- [ABOUT THIS TASK] You are to retype all of the data exactly as it appears.

- [PROVIDED MATERIAL]
☆ ☆ ☆ ☆ ☆

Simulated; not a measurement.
{"formula": "Y2SiTe", "space_group": "R-3m", "property": "electric field gradients and quadrupole couplings", "method": {"name": "r²SCAN+rVV10", "program": "dft", "known_error": "In our tests on 74 crystals, 83 quadrupole couplings of various elements lay typically 10% from the measured ones, and within 25% four times in five, though small ones can be far off."}, "notes": ["The gradients are for atoms at rest. Vzz is the tensor's principal value of largest size.", "Spin–orbit coupling is left out, which can move the gradients at and beside Te. In our tests it moved some heavy elements' by next to nothing, and Bi's in Bi₂Se₃ by over half."], "caution": "Some of these results are doubtful; see the notes after them.", "structure": {"cell": {"a": 4.216, "c": 21.255}, "sites": [["Y", "6c", 0, 0, 0.2604], ["Si", "3a", 0, 0, 0], ["Te", "3b", 0, 0, 0.5]], "relaxed_in": "r²SCAN+rVV10", "starting_structure": "a calculated one from the Alexandria database"}, "values": {"sites": {"Y": {"Vzz_1e21_V_per_m2": 0.56, "asymmetry": 0.0}, "Si": {"Vzz_1e21_V_per_m2": 0.07, "asymmetry": 0.0, "Vzz_axis": "along c"}, "Te": {"Vzz_1e21_V_per_m2": 0.39, "asymmetry": 0.0}}}, "ground_state": {"method": "r²SCAN+rVV10", "program": "dft", "energy_above_hull_meV_per_atom": 17, "magnetic_order": "none"}, "notes_on_the_results": {"notes": ["By Löwdin's projections, Si's p orbital along the axis of Vzz holds 1.17 electrons, and the two across it 1.13 each on average. These counts move charge from anions to cations, so they compare only between sites with like neighbours, and to about 0.03 electron. In our tests an imbalance of under 0.2 electron followed the gradient poorly.", "At Y and Te, a coarser mesh of k-points may change the gradient by up to a quarter, or by 0.04 × 10²¹ V/m² where it is small."]}, "run_times": {"this_property": ["r²SCAN+rVV10 single point with electric field gradients, 2 runs (4 atoms): 7 s (4,000 k-points) and 16 s (10,584 k-points) on 16 vCPUs (AMD EPYC).", "r²SCAN+rVV10 single point (4 atoms, 2,048 k-points): 18 s on 4 vCPUs (AMD EPYC).", "Together these used 7.3 vCPU-minutes."]}}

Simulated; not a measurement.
{"formula": "Sr2ScMoO6", "space_group": "C2/m", "property": "electric field gradients and quadrupole couplings", "method": {"name": "r²SCAN+U (U = 2.7 eV on Mo)", "program": "dft", "known_error": "In our tests on 74 crystals, none a known magnet or with a U, 83 quadrupole couplings lay typically 10% from the measured ones, but small ones can be far off, and in four salts with nearly degenerate d orbitals Fe's Mössbauer splittings were mostly 1.6 to 3 times too large."}, "notes": ["The gradients are for atoms at rest. Vzz is the tensor's principal value of largest size. A coupling is the size of eQVzz/h, for the isotope's tabulated quadrupole moment Q (Stone, IAEA, INDC(NDS)-0833, 2021). A site's number counts its element's sites in the structure's order.", "The gradients are those of the magnetic state, whose order, uneven filling of the orbitals or slight distortion can give a site a gradient or an asymmetry that the structure's symmetry forbids. Where it makes a site's atoms differ, the largest is given. An NQR line leaves out the hyperfine field of that order, which would split it.", "The remaining notes are on the crystal's structure and ground state.", "The gap in r²SCAN+U may be too narrow, but a U on Mo or W can also open a gap in a crystal that is really a metal.", "r²SCAN+U can choose the wrong magnetic order, or give one to a crystal that really has none.", "A U can give moments to a compound with one d electron that really has none, as it does the metal SrVO₃, and VO₂, whose ions really pair."], "caution": "Some of these results are doubtful; see the notes after them.", "values": {"sites": {"Sr": {"Vzz_1e21_V_per_m2": -2.44, "asymmetry": 0.46, "isotope": "87Sr", "quadrupole_coupling_size_MHz": 18.0, "highest_NQR_line_MHz": 2.95}, "Sc": {"Vzz_1e21_V_per_m2": 1.76, "asymmetry": 0.43, "Vzz_axis": "towards a neighbouring O", "isotope": "45Sc", "quadrupole_coupling_size_MHz": 9.38, "highest_NQR_line_MHz": 1.97}, "Mo": {"Vzz_1e21_V_per_m2": 6.8, "asymmetry": 0.18, "isotope": "95Mo", "quadrupole_coupling_size_MHz": 3.62, "highest_NQR_line_MHz": 1.08}, "O1": {"Vzz_1e21_V_per_m2": -0.59, "asymmetry": 0.93, "isotope": "17O", "quadrupole_coupling_size_MHz": 0.363, "highest_NQR_line_MHz": 0.097}, "O2": {"Vzz_1e21_V_per_m2": -2.63, "asymmetry": 0.88, "isotope": "17O", "quadrupole_coupling_size_MHz": 1.63, "highest_NQR_line_MHz": 0.438}}}, "structure": {"cell": {"a": 9.751, "b": 5.711, "c": 5.735, "beta": 126.01}, "sites": [["Sr", "4i", 0.2494, 0, 0.7417], ["Sc", "2a", 0, 0, 0], ["Mo", "2d", 0, 0.5, 0.5], ["O", "4i", 0.263, 0, 0.2002], ["O", "8j", 0.0342, 0.2542, 0.289]], "relaxed_in": "r²SCAN+U (U = 2.7 eV on Mo)", "starting_structure": "a calculated one from the Alexandria database"}, "ground_state": {"method": "r²SCAN+U", "program": "dft", "energy_above_hull_meV_per_atom": 0, "magnetic_order": "antiferromagnetic"}, "notes_on_the_results": {"notes": ["Where the asymmetry is near 1, Vzz's sign and axis say little.", "The remaining notes are on the crystal's structure and ground state.", "In its magnetic order, a distortion strains the crystal by up to 0.3% and shifts atoms by up to 0.06 Å, which is averaged out in the structure that is given.", "The electrons with a U may settle in several states, and this is the lowest that a search found in this cell."]}, "run_times": {"this_property": ["r²SCAN+U single point with electric field gradients (20 atoms, 192 k-points, spin-polarised): 86 s on 16 vCPUs (AMD EPYC)."]}}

☆ ☆ ☆ ☆ ☆

- [EXERCISE RESULT]
Simulated; not a measurement.
{"formula": "Y2SiTe", "space_group": "R-3m", "property": "electric field gradients and quadrupole couplings", "method": {"name": "r²SCAN+rVV10", "program": "dft", "known_error": "In our tests on 74 crystals, 83 quadrupole couplings of various elements lay typically 10% from the measured ones, and within 25% four times in five, though small ones can be far off."}, "notes": ["The gradients are for atoms at rest. Vzz is the tensor's principal value of largest size.", "Spin–orbit coupling is left out, which can move the gradients at and beside Te. In our tests it moved some heavy elements' by next to nothing, and Bi's in Bi₂Se₃ by over half."], "caution": "Some of these results are doubtful; see the notes after them.", "structure": {"cell": {"a": 4.216, "c": 21.255}, "sites": [["Y", "6c", 0, 0, 0.2604], ["Si", "3a", 0, 0, 0], ["Te", "3b", 0, 0, 0.5]], "relaxed_in": "r²SCAN+rVV10", "starting_structure": "a calculated one from the Alexandria database"}, "values": {"sites": {"Y": {"Vzz_1e21_V_per_m2": 0.56, "asymmetry": 0.0}, "Si": {"Vzz_1e21_V_per_m2": 0.07, "asymmetry": 0.0, "Vzz_axis": "along c"}, "Te": {"Vzz_1e21_V_per_m2": 0.39, "asymmetry": 0.0}}}, "ground_state": {"method": "r²SCAN+rVV10", "program": "dft", "energy_above_hull_meV_per_atom": 17, "magnetic_order": "none"}, "notes_on_the_results": {"notes": ["By Löwdin's projections, Si's p orbital along the axis of Vzz holds 1.17 electrons, and the two across it 1.13 each on average. These counts move charge from anions to cations, so they compare only between sites with like neighbours, and to about 0.03 electron. In our tests an imbalance of under 0.2 electron followed the gradient poorly.", "At Y and Te, a coarser mesh of k-points may change the gradient by up to a quarter, or by 0.04 × 10²¹ V/m² where it is small."]}, "run_times": {"this_property": ["r²SCAN+rVV10 single point with electric field gradients, 2 runs (4 atoms): 7 s (4,000 k-points) and 16 s (10,584 k-points) on 16 vCPUs (AMD EPYC).", "r²SCAN+rVV10 single point (4 atoms, 2,048 k-points): 18 s on 4 vCPUs (AMD EPYC).", "Together these used 7.3 vCPU-minutes."]}}

Simulated; not a measurement.
{"formula": "Sr2ScMoO6", "space_group": "C2/m", "property": "electric field gradients and quadrupole couplings", "method": {"name": "r²SCAN+U (U = 2.7 eV on Mo)", "program": "dft", "known_error": "In our tests on 74 crystals, none a known magnet or with a U, 83 quadrupole couplings lay typically 10% from the measured ones, but small ones can be far off, and in four salts with nearly degenerate d orbitals Fe's Mössbauer splittings were mostly 1.6 to 3 times too large."}, "notes": ["The gradients are for atoms at rest. Vzz is the tensor's principal value of largest size. A coupling is the size of eQVzz/h, for the isotope's tabulated quadrupole moment Q (Stone, IAEA, INDC(NDS)-0833, 2021). A site's number counts its element's sites in the structure's order.", "The gradients are those of the magnetic state, whose order, uneven filling of the orbitals or slight distortion can give a site a gradient or an asymmetry that the structure's symmetry forbids. Where it makes a site's atoms differ, the largest is given. An NQR line leaves out the hyperfine field of that order, which would split it.", "The remaining notes are on the crystal's structure and ground state.", "The gap in r²SCAN+U may be too narrow, but a U on Mo or W can also open a gap in a crystal that is really a metal.", "r²SCAN+U can choose the wrong magnetic order, or give one to a crystal that really has none.", "A U can give moments to a compound with one d electron that really has none, as it does the metal SrVO₃, and VO₂, whose ions really pair."], "caution": "Some of these results are doubtful; see the notes after them.", "values": {"sites": {"Sr": {"Vzz_1e21_V_per_m2": -2.44, "asymmetry": 0.46, "isotope": "87Sr", "quadrupole_coupling_size_MHz": 18.0, "highest_NQR_line_MHz": 2.95}, "Sc": {"Vzz_1e21_V_per_m2": 1.76, "asymmetry": 0.43, "Vzz_axis": "towards a neighbouring O", "isotope": "45Sc", "quadrupole_coupling_size_MHz": 9.38, "highest_NQR_line_MHz": 1.97}, "Mo": {"Vzz_1e21_V_per_m2": 6.8, "asymmetry": 0.18, "isotope": "95Mo", "quadrupole_coupling_size_MHz": 3.62, "highest_NQR_line_MHz": 1.08}, "O1": {"Vzz_1e21_V_per_m2": -0.59, "asymmetry": 0.93, "isotope": "17O", "quadrupole_coupling_size_MHz": 0.363, "highest_NQR_line_MHz": 0.097}, "O2": {"Vzz_1e21_V_per_m2": -2.63, "asymmetry": 0.88, "isotope": "17O", "quadrupole_coupling_size_MHz": 1.63, "highest_NQR_line_MHz": 0.438}}}, "structure": {"cell": {"a": 9.751, "b": 5.711, "c": 5.735, "beta": 126.01}, "sites": [["Sr", "4i", 0.2494, 0, 0.7417], ["Sc", "2a", 0, 0, 0], ["Mo", "2d", 0, 0.5, 0.5], ["O", "4i", 0.263, 0, 0.2002], ["O", "8j", 0.0342, 0.2542, 0.289]], "relaxed_in": "r²SCAN+U (U = 2.7 eV on Mo)", "starting_structure": "a calculated one from the Alexandria database"}, "ground_state": {"method": "r²SCAN+U", "program": "dft", "energy_above_hull_meV_per_atom": 0, "magnetic_order": "antiferromagnetic"}, "notes_on_the_results": {"notes": ["Where the asymmetry is near 1, Vzz's sign and axis say little.", "The remaining notes are on the crystal's structure and ground state.", "In its magnetic order, a distortion strains the crystal by up to 0.3% and shifts atoms by up to 0.06 Å, which is averaged out in the structure that is given.", "The electrons with a U may settle in several states, and this is the lowest that a search found in this cell."]}, "run_times": {"this_property": ["r²SCAN+U single point with electric field gradients (20 atoms, 192 k-points, spin-polarised): 86 s on 16 vCPUs (AMD EPYC)."]}}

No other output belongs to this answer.